Ferrari said on Thursday that its first-quarter profit jumped 24% to 297 million euros ($328.8 million), on a 10% increase in shipments as huge demand for its latest models drove a surge in profitability.
“Our order book already extends into 2025,” said CEO Benedetto Vigna in a statement.
Ferrari’s revenue and profit both solidly beat Wall Street’s estimates, and the company maintained its upbeat guidance for the full year. Shares closed up just over 5% on Thursday following the report.
Here are the key numbers from Ferrari’s first-quarter earnings report, compared with Wall Street analysts’ consensus expectations as reported by Refinitiv:
- Earnings per share: 1.63 euros, vs. 1.48 euros expected.
- Revenue: 1.43 billion euros, vs. 1.39 billion euros expected.
Revenue increased 20% year over year, to 1.43 billion euros from 1.19 billion euros in the first quarter of 2022.
That was due in large part to a richer mix of models sold and an increase in “personalizations,” the company’s term for its lengthy options lists that can add hundreds of thousands of dollars to a new Ferrari’s price. Ferrari has been encouraging more of its customers to take advantage of the extended options available as part of a broader effort to boost its profit margins.
Those efforts are paying off: Ferrari’s EBIT (earnings before interest and tax) profit margin, a widely-watched figure, increased a full percentage point to 26.9% from 25.9% a year ago.
Ferrari shipped 3,567 vehicles in the quarter, up 10% from a year ago. It said the increase in shipments was driven by high demand for its Portofino M convertible, the 296 GTB hybrid sports car, and the 812 Competizione, a limited-run even-faster version of its twelve-cylinder flagship, the 812 Superfast.
Ferrari said that it began ramping up production of its latest seven-figure Icona model, the Daytona SP3, in the first quarter.
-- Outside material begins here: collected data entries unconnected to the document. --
Relaxed structures: Nb2C

Biaxial strain was applied to Nb2C in the (0001) plane. Positive strain is tensile. The atoms and the rest of the lattice relaxed, so that the only stress is the imposed one.

Nb2C (P-3m1), +0.8% biaxial strain in the (0001) plane, relaxed in PBEsol (VASP):
{"group": "P-3m1", "cell": {"a": 3.133, "c": 4.922}, "sites": [["C", "1a", 0, 0, 0], ["Nb", "2d", "1/3", "2/3", 0.2496]]}

Nb2C (P-3m1), +1.6% biaxial strain in the (0001) plane, relaxed in PBEsol (VASP):
{"group": "P-3m1", "cell": {"a": 3.158, "c": 4.898}, "sites": [["C", "1a", 0, 0, 0], ["Nb", "2d", "1/3", "2/3", 0.2491]]}

Nb2C (P-3m1), +2.4% biaxial strain in the (0001) plane, relaxed in PBEsol (VASP):
{"group": "P-3m1", "cell": {"a": 3.182, "c": 4.874}, "sites": [["C", "1a", 0, 0, 0], ["Nb", "2d", "1/3", "2/3", 0.2485]]}

Nb2C (P-3m1), +2.4% biaxial strain in the (0001) plane, other dimensions held, relaxed in PBEsol (VASP):
{"group": "P-3m1", "cell": {"a": 3.182, "c": 4.947}, "sites": [["C", "1a", 0, 0, 0], ["Nb", "2d", "1/3", "2/3", 0.2472]]}
Relaxed structures: Li3FeF6

The amount of O in Li3FeF6 was varied, by putting it in place of one F atom in cells of 30 and 10 atoms. In each cell the atoms and the lattice relaxed.

O substituting for F in Li3FeF6 (P-31m), 5.56% O, spin-polarized, relaxed in LDA (VASP):
30
Lattice="4.7508 -0.0106 4.71 -2.3676 4.1008 4.6928 -2.3662 -4.1196 4.71" pbc="T T T"
Li 0 0 2.303
F 0.747 -1.294 3.448
F -1.495 -0.003 3.438
F 0.75 1.293 3.438
F -1.643 -2.847 3.575
F 3.287 0 3.575
O -1.658 2.871 3.672
Fe -0.003 0.006 4.683
Fe -2.322 4.022 4.654
F -0.74 -1.299 5.916
F 1.495 -0.009 5.916
F -0.741 1.284 5.94
Li -2.347 -1.395 6.992
Li 2.382 1.335 6.992
Li 0.005 -2.728 7.059
Li 2.361 -1.368 7.059
Li 0.01 -0.017 7.052
Li -2.347 1.339 7.07
Li 0.014 2.702 7.07
F 0.757 -1.311 8.179
F -1.481 -0.023 8.184
F 0.76 1.271 8.184
Fe 0.011 -0.02 9.416
F 1.667 -2.888 10.566
F -3.266 -0.023 10.565
F 1.653 2.817 10.565
F -0.731 -1.308 10.682
F 1.498 -0.021 10.682
F -0.738 1.279 10.66
Li -0.006 0.011 11.791

O substituting for F in Li3FeF6 (P-31m), 16.7% O, spin-polarized, relaxed in LDA (VASP):
10
Lattice="4.7613 0.0249 0.0291 -2.3591 4.086 -0.0582 0.0284 -0.0491 4.6742" pbc="T T T"
F -0.704 1.22 1.13
F 1.681 2.792 1.208
F -0.856 4.052 1.179
Li -0.008 0.014 2.314
Li 2.377 1.333 2.306
Li 0.059 2.719 2.277
F 3.279 0.023 3.489
F 0.743 1.283 3.46
O -1.635 2.831 3.572
Fe -2.291 3.968 4.568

It plans to make just 599 units of the Daytona SP3, which starts at just over $2.2 million. All 599 units are already sold.
Despite the long waiting list, Vigna said that Ferrari has re-opened order books for its upcoming Purosangue, a V12-powered SUV-like model with a starting price of about $400,000. Ferrari had temporarily stopped taking orders for the Purosangue because of unexpectedly high early demand.
Deliveries of the Purosangue will begin in Europe before the end of the second quarter, and in the United States in the third quarter.
Ferrari revealed one new model during the first quarter, a convertible version of its V8-powered Roma coupe.
Despite the better-than-expected quarter, Ferrari maintained its prior full-year guidance. It still expects revenue of about 5.7 billion euros in 2023, with adjusted earnings per share between 6 euros and 6.20 euros. It also expects a boost in full-year EBIT margin, to about 26%, powered by the Daytona SP3 and the Purosangue.